CSCI 431: Structured Data Types
A Brief Review
Two components required to define a data type:
- Set of objects in the type (domain of values)
- Set of applicable operations
Data Types may be determined:
- Statically (at compile time)
- Dynamically (at run time)
A language's data types may be:
- Built-in (i.e., elementary data types)
- Programmer-defined (e.g., structured data types)
A declaration explicitly associates an identifier with a type
(and thus representation)
Benefits offered by data types:
- Serve as documentation
- Improve safety and correctness
- Specify interfaces for separate compilation
- Specify abstract data types
Arrays
An array is an aggregate of homogeneous data elements in which an
individual element is identified by its position
Design Issues:
- What types are legal for subscripts?
- Are subscript values range checked?
- When are subscript ranges bound?
- When does allocation take place?
- What is the maximum number of subscripts?
- Can array objects be initialized?
- Are any kind of slices allowed?
- Other types of high level operations?

··········

Exercise requirements:
Using the notes on structured data types, answer these questions:
1. Which two components are required to define a data type?
2. What does a declaration explicitly associate with a type?
3. By what is an individual element of an array identified?

··········

Task: estimate the ML-HSE result for V₂PS₁₀ (#18).
Answer: ion-clamped dielectric constant 4.80

Task: estimate the ML-HSE result for Cr₃Si₄O₁₂ (#4).
Answer: ion-clamped dielectric constant 3.14

Q: What does ML-r²SCAN give for K2Ca3SbPBr8 (I4132)?
A: The ε∞ (r2SCAN) is 3.50.

Q: What does ML-r²SCAN and r²SCAN+rVV10 give for germanium monoselenide (#36)?
A: The ion-clamped dielectric constant is 12.6.

Q: What does ML-HSE give for BaCo2(V2O7)2 (P-1)?
A: The ion-clamped dielectric constant is 4.20.

Q: What does ML-r²SCANh give for GaHIF (Aea2)?
A: The ion-clamped dielectric constant is 3.52.

Task: estimate the ML-r²SCAN result for NaLi2Tl2ScF8 (P-3m1).
Answer: ion-clamped dielectric constant 2.69

Q: What does ML-r²SCAN give for Ca₂GeS₄ (#11)?
A: The ε∞ (r2SCAN) is 5.00.

Q: What does ML-r²SCAN give for Rb2ZnF4 (I4/mmm)?
A: The ε∞ (r2SCAN) is 2.19.

Task: estimate the ML-r²SCAN result for Dy3SbO7 (Cmcm).
Answer: ion-clamped dielectric constant 3.98

Q: What does ML-r²SCAN+U and HSE06 give for Nb₂CrMg₂O₈ (#2)?
A: The ion-clamped dielectric constant is 4.24.

Task: estimate the ML-r²SCAN result for Nb₃LiS₈ (#19).
Answer: ion-clamped dielectric constant 9.6

Q: What does ML-HSE give for BiCdSrH (#129)?
A: The ion-clamped dielectric constant is 11.4.

Task: estimate the ML-HSE result for natroxalate (disodium oxalate).
Answer: ion-clamped dielectric constant 2.26

Task: estimate the ML-HSE result for CaPoO₄ (#4).
Answer: ion-clamped dielectric constant 4.37

Q: What does ML-HSE give for In₇NCl₁₂ (#164)?
A: The ion-clamped dielectric constant is 3.82.

Task: estimate the ML-r²SCAN+U and HSE06 result for Sc₂Mg₄SrRaO₁₂ (#2).
Answer: ion-clamped dielectric constant 3.35

Q: What does ML-r²SCAN give for ZrVB₂O₆ (#148)?
A: The ε∞ (r2SCAN) is 4.36.

Q: What does ML-HSE06, on the structure from r²SCAN+U give for SnMn₂O₆ (#113)?
A: The ion-clamped dielectric constant is 6.47.

Task: estimate the ML-r²SCAN result for In₂SiO₅ (#14).
Answer: ε∞ (r2SCAN) 3.57

Task: estimate the ML-HSE result for Sr3ZnAl4O10 (P-1).
Answer: ion-clamped dielectric constant 2.78

Q: What does ML-HSE give for Be8GeTeSe10 (P1)?
A: The ion-clamped dielectric constant is 6.69.

Q: What does ML-r²SCAN and r²SCAN+rVV10 give for Ge6H6TaN5 (Pmmn)?
A: The ion-clamped dielectric constant is 6.15.

Task: estimate the ML-r²SCAN result for Ca₆N₂S₃ (#167).
Answer: ion-clamped dielectric constant 5.05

··········

Exercise solution:
1. A set of objects in the type (domain of values) and a set of applicable operations.
2. An identifier.
3. Its position.